Which makes it not chess; i.e. not fit for purpose. And this omission is more on the scale of missing castling than en passant. Some people who futz with two or so moves will think it's "fine" but it's missing something critical.


Funny that you mention castling. Most of chess rules were consolidated back in 1500s with barely nothing needing change since. Still, every now and then some absurdity ensues leading to rules change, like the time when FIDE was forced to review the wordings on castle:

https://old.reddit.com/r/chess/comments/lz0w9w/the_puzzle_wh...

Question: Did people not use to play chess before 1972? If every tiny incompatibility with the specs make the game different, then surely people before 1972 were playing a different game? And that's just chess, pretty much every major games see changes in their ruleset practically every year.

You are obviously going to say chess is whatever the rule is in _current year_, sidestepping that philosophical examination. I don't want to get into that either when the bigger problem is in the claim that any deviation makes it "not fit for purpose". If the purpose of a game is to conform perfectly to a spec defined by someone else, then everyone playing football for fun with makeshift goal posts everyday in the field near my house mustn't have gotten the memo.

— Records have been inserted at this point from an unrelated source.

Hf 7.462 7.547 20.071
O 5.83 1.028 20.191
O 9.45 3.44 20.385
O 2.443 3.159 20.487
O 2.146 8.684 20.466
O 9.137 8.66 20.488
O 5.808 8.836 20.465
O 5.807 3.515 20.57
O 0.553 7.448 22.139
O 4.047 7.447 22.149
O 7.546 7.449 22.142
O 0.544 2.198 22.157
O 4.047 2.195 22.152
O 7.546 2.199 22.151
O 0.552 4.723 22.341
O 4.05 4.723 22.342
O 7.55 4.726 22.34
O 0.551 9.978 22.335
O 4.052 9.974 22.348
O 7.549 9.976 22.343
Hf 2.301 3.607 22.635
Hf 5.8 3.609 22.631
Hf 9.299 3.611 22.636
Hf 2.299 8.86 22.627
Hf 5.8 8.861 22.633
Hf 9.3 8.864 22.621
Hf 0.549 0.943 23.737
Hf 4.051 0.946 23.737
Hf 7.55 0.948 23.735
Hf 0.553 6.2 23.725
Hf 4.051 6.194 23.732
Hf 7.551 6.199 23.727
O 2.299 2.24 24.111
O 5.798 2.24 24.106
O 9.293 2.244 24.113
O 2.294 7.492 24.102
O 5.803 7.489 24.105
O 9.301 7.494 24.092
O 2.302 5.049 24.157
O 5.801 5.048 24.155
O 9.302 5.054 24.155
O 2.296 10.297 24.156
O 5.803 10.298 24.163
O 9.302 10.3 24.153

A slab (Ge2Hf24La6O109Si24), relaxed in r2SCAN:
165
Lattice="10.5 0 0 0 10.5 0 0 0 30" pbc="T T F"
O 9.567 7.525 5.379
O 6.724 8.22 5.358
O 1.742 6.793 5.835
O 4.538 7.1 5.879
Si 8.147 7.855 6.147
Si 5.357 8.448 6.296
Si 0.199 6.823 6.358
O 7.968 3.675 6.528
O 10.166 5.298 6.607
Si 3.17 6.574 6.607
O 4.016 9.436 6.638
O 6.979 1.038 6.82
O 5.403 3.307 6.808
O 3.407 5.007 6.859
O 8.493 9.266 6.929
O 7.877 6.436 6.992
Si 6.842 2.643 7.156
Si 8.683 5.002 7.213
Si 7.304 10.127 7.641
O 6.141 8.973 7.653
Si 4.506 4.257 7.775
O 0.11 7.643 7.76
O 3.148 7.397 8.012
Si 3.329 9.028 8.087
O 1.824 9.548 8.336
O 5.345 5.358 8.688
O 6.963 2.756 8.766
O 3.683 3.305 8.786
O 8.854 4.557 8.787
Si 0.592 8.653 8.923
O 7.638 0.006 9.168
O 9.391 1.949 9.413
O 4.172 9.455 9.403
O 10.077 9.801 9.407
Si 8.339 3.184 9.516
Si 9.032 0.411 9.885
O 0.984 7.785 10.231
Si 3.238 3.785 10.289
O 1.842 4.671 10.3
Si 5.52 5.742 10.254
O 5.041 7.234 10.457
O 7.049 5.723 10.78
Si 4.502 8.704 10.803
O 4.492 4.652 10.985
O 8.028 3.431 11.08
O 3.026 2.487 11.225
O 9.754 5.311 11.413
O 8.859 0.371 11.473
Si 0.841 4.965 11.589
O 3.132 8.422 11.648
O 5.571 9.575 11.61
Si 8.162 4.939 11.699
Si 1.638 7.845 11.707
O 1.493 6.309 12.309
O 1.18 0.925 12.371
Si 2.035 2.296 12.511
O 1.047 3.61 12.467
O 0.824 8.764 12.752
Si 8.611 0.676 13.031
O 7.641 5.094 13.218
Si 5.703 9.884 13.227
O 7.114 0.263 13.434
O 8.916 2.24 13.384
O 4.434 0.337 13.528
Si 0.843 10.239 13.46
O 2.87 2.355 13.883
O 9.76 10.394 13.918
La 5.061 3.938 14.023
O 5.734 8.527 14.033
O 10.02 4.662 14.284
O 3.848 5.674 14.4
Si 9.618 3.132 14.548
O 1.923 10.282 14.631
Ge 3.428 0.832 14.944
La 1.684 6.116 15.146
O 0.337 2.232 15.176
Hf 8.204 5.392 15.22
O 4.929 2.099 15.463
O 6.322 5.043 15.64
O 8.502 3.305 15.738
La 5.182 7.259 15.803
O 7.705 7.356 15.837
O 4.16 10.133 16.195
O 2.061 4.123 16.254
Si 1.393 2.671 16.372
O 9.879 6.23 16.41
O 2.558 1.57 16.512
O 2.942 7.27 16.548
La 9.086 0.975 16.949
Ge 9.039 7.681 16.923
O 9.887 9.205 17.005
O 6.978 0.023 17.059
Hf 5.324 1.017 17.072
O 0.439 2.674 17.706
La 2.971 8.966 18.137
O 5.295 7.947 18.368
O 5.278 2.563 18.483
La 3.251 4.088 18.46
O 8.416 7.842 18.631
O 8.31 2.58 18.755
O 5.188 5.258 18.827
O 1.046 7.757 18.776
O 1.128 0.011 18.858
O 4.938 0.007 18.881
O 8.36 5.133 18.882
O 1.206 5.064 18.957
Hf 6.643 9.22 19.113
O 8.512 10.413 19.064
Hf 10.039 3.952 19.151
Hf 6.696 3.909 19.278
Hf 10.184 9.119 19.319
O 3.031 2.364 20.003
O 3.198 7.655 20.189
Hf 4.888 6.612 20.332
Hf 4.799 1.309 20.426
O 10.264 2.425 20.437
Hf 1.442 6.523 20.369
Hf 8.386 6.534 20.448
Hf 1.465 1.146 20.462
Hf 8.39 1.335 20.483
O 6.681 7.753 20.557
O 6.598 2.485 20.711
O 3.205 5.241 20.816
O 10.046 7.688 20.76
O 6.619 10.454 20.828
O 3.16 0.032 20.945
O 10.034 5.135 20.881
O 6.699 5.179 20.904
O 10.155 10.431 20.963
O 1.386 1.103 22.549
O 4.898 1.104 22.547
O 8.391 1.11 22.547
O 1.395 6.353 22.542
O 4.889 6.355 22.544
O 8.39 6.358 22.541
O 1.392 3.823 22.738
O 4.891 3.825 22.734
O 8.391 3.83 22.742
O 1.389 9.075 22.739
O 4.89 9.077 22.743
O 8.39 9.08 22.738
Hf 3.141 4.941 23.025
Hf 6.64 4.944 23.024
Hf 10.142 4.942 23.024
Hf 3.14 10.19 23.03
Hf 6.64 10.196 23.032
Hf 10.14 10.195 23.031
Hf 1.39 2.356 24.132
Hf 4.892 2.358 24.129
Hf 8.39 2.357 24.133
Hf 1.389 7.603 24.128
Hf 4.889 7.604 24.131
Hf 8.389 7.608 24.126
O 3.143 1.061 24.499
O 6.644 1.063 24.507
O 10.138 1.062 24.508
O 3.141 6.309 24.5
O 6.639 6.312 24.499
O 10.143 6.311 24.496
O 3.141 3.503 24.555
O 6.638 3.506 24.553
O 10.142 3.505 24.556
O 3.137 8.751 24.558
O 6.64 8.754 24.556
O 10.138 8.753 24.555

A slab (Ge2Hf24La6O109Si24), relaxed in r2SCAN:
165
Lattice="10.5 0 0 0 10.5 0 0 0 30" pbc="T T F"
O 8.241 4.316 5.497
O 5.349 4.508 5.629
O 0.232 5.026 5.616
O 10.277 2.437 6.018
O 2.716 5.594 6.03
O 0.695 7.567 6.086
Si 9.689 3.949 6.202
Si 6.854 4.629 6.311
O 0.072 10.287 6.265
Si 1.188 6.043 6.434
O 2.595 9.152 6.445
O 8.18 1.117 6.459
Si 3.985 4.705 6.555
O 5.634 1.477 6.678
Si 9.772 1.103 6.817
O 3.477 3.138 6.793
O 6.851 6.189 6.821
Si 0.996 9.025 6.753
O 5.046 8.304 7.258
Si 7.044 1.832 7.373
Si 4.295 1.884 7.491
O 6.988 3.467 7.463
Si 3.743 9.258 7.595
O 3.729 0.395 7.808
O 9.613 4.097 7.83
O 4.532 5.652 7.805
Si 5.669 6.847 7.761
O 0.929 5.877 8.045
O 0.747 9.041 8.364
O 9.845 1.242 8.468
O 7.288 1.22 8.869
O 4.702 2.615 8.875
Si 10.188 5.199 8.868
O 3.22 8.6 8.988
O 8.946 6.193 9.152
O 6.398 7.083 9.186
Si 8.709 1.486 9.62
O 8.46 8.721 9.733
Si 1.736 8.83 9.656
Si 7.895 7.213 9.78
O 2.912 4.084 10.164
O 8.804 2.938 10.335
Si 4.061 2.994 10.293
O 0.095 4.705 10.403
O 1.321 7.606 10.573
O 1.931 10.15 10.602
O 8.832 0.497 10.874
O 5.395 3.535 11.047
O 3.498 1.714 11.143
Si 8.24 9.513 11.15
Si 9.623 3.798 11.431
La 2.377 5.828 11.416
O 7.784 6.98 11.372
O 6.624 9.469 11.376
Si 2.889 0.336 11.724
O 4.155 9.912 12.216
O 8.524 4.72 12.287
O 9.084 9.036 12.423
O 5.978 5.578 12.537
O 10.373 3.063 12.635
Si 5.319 4.095 12.55
Si 7.526 6.003 12.578
Si 5.686 9.614 12.684
O 1.918 0.659 12.981
O 3.781 4.2 12.976
O 6.332 3.19 13.439
O 6.473 0.295 13.49
O 1.173 5.671 13.513
O 3.379 7.01 13.609
O 5.692 8.222 13.558
La 10.486 9.958 13.761
La 2.167 2.894 13.982
O 7.859 6.443 14.098
Ge 6.07 1.716 14.421
Si 1.953 6.718 14.433
Si 4.7 7.363 14.538
O 1.441 8.288 14.578
La 8.758 3.774 14.685
O 4.382 1.541 14.769
O 5.048 5.99 15.315
O 0.283 3.109 15.54
O 8.88 8.502 15.483
O 7.217 2.224 15.613
Si 8.212 6.989 15.642
O 4.26 8.418 15.729
O 9.423 0.54 15.824
O 1.807 0.528 15.939
O 3.143 3.569 16.036
O 2.255 6.213 15.953
O 9.172 5.746 16.061
Hf 2.41 9.155 16.297
Ge 8.217 9.901 16.43
O 6.49 9.987 16.383
O 7.002 7.274 16.676
Hf 0.324 1.673 16.919
Hf 3.931 5.182 16.864
La 4.095 1.714 17.024
O 0.948 8.354 17.228
La 0.47 5.423 17.728
Hf 5.695 8.476 17.662
O 3.668 9.779 17.852
O 5.009 3.668 17.999
O 4.445 6.931 18.139
O 9.796 3.082 18.182
O 8.482 9.698 18.178
O 1.929 2.103 18.261
O 0.084 0.294 18.445
O 2.625 5.165 18.456
O 9.461 6.966 18.568
Hf 0.227 8.647 19.025
O 5.807 10.119 19.087
O 6.888 7.995 19.509
O 7.161 4.686 19.709
O 1.465 7.238 19.654
Hf 1.099 1.237 19.793
O 7.091 1.939 19.805
Hf 3.305 6.527 19.837
Hf 8.689 3.206 19.863
Hf 5.532 3.36 19.862
O 1.849 9.94 19.879
Hf 7.613 9.944 19.926
Hf 3.889 10.122 19.891
Hf 8.192 6.529 19.996
O 4.289 1.586 20.35
O 9.752 1.565 20.549
O 4.439 4.939 20.537
O 9.606 4.954 20.469
O 4.239 8.312 20.516
O 9.259 8.588 20.522
O 3.023 3.215 22.134
O 8.273 3.209 22.134
O 3.022 6.71 22.133
O 8.272 6.713 22.133
O 3.021 10.209 22.132
O 8.271 10.211 22.134
O 0.302 3.21 22.33
O 5.551 3.21 22.331
O 0.3 6.706 22.33
O 5.551 6.712 22.329
O 0.298 10.209 22.33
O 5.552 10.211 22.33
Hf 4.439 1.46 22.614
Hf 9.687 1.46 22.616
Hf 4.437 4.961 22.617
Hf 9.687 4.958 22.617
Hf 4.437 8.461 22.616
Hf 9.686 8.457 22.616
Hf 1.775 3.209 23.72
Hf 7.025 3.21 23.72
Hf 1.774 6.707 23.72
Hf 7.023 6.71 23.719
Hf 1.773 10.208 23.717
Hf 7.025 10.21 23.721
O 0.63 1.46 24.143
O 3.071 1.462 24.085
O 5.879 1.46 24.145
O 8.322 1.463 24.091
O 0.628 4.958 24.146
O 3.071 4.963 24.092
O 5.878 4.962 24.144
O 8.319 4.961 24.088
O 0.63 8.458 24.14
O 3.072 8.46 24.09
O 5.88 8.463 24.143
O 8.322 8.46 24.092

Exactly how jaded must programmers be from having to follow client's specification all the time to have this outlook?


I would think the neighborhood kids playing football know they aren't playing on a regulation field. If you change the wordle rules and tell somebody it's wordle, do they know the rules have changed?


The kids go back and tell everyone they had been playing football, indeed knowing they weren't playing on a regulation field. And no one in the world has a problem with them calling it football, again despite knowing they weren't playing on a regulation field.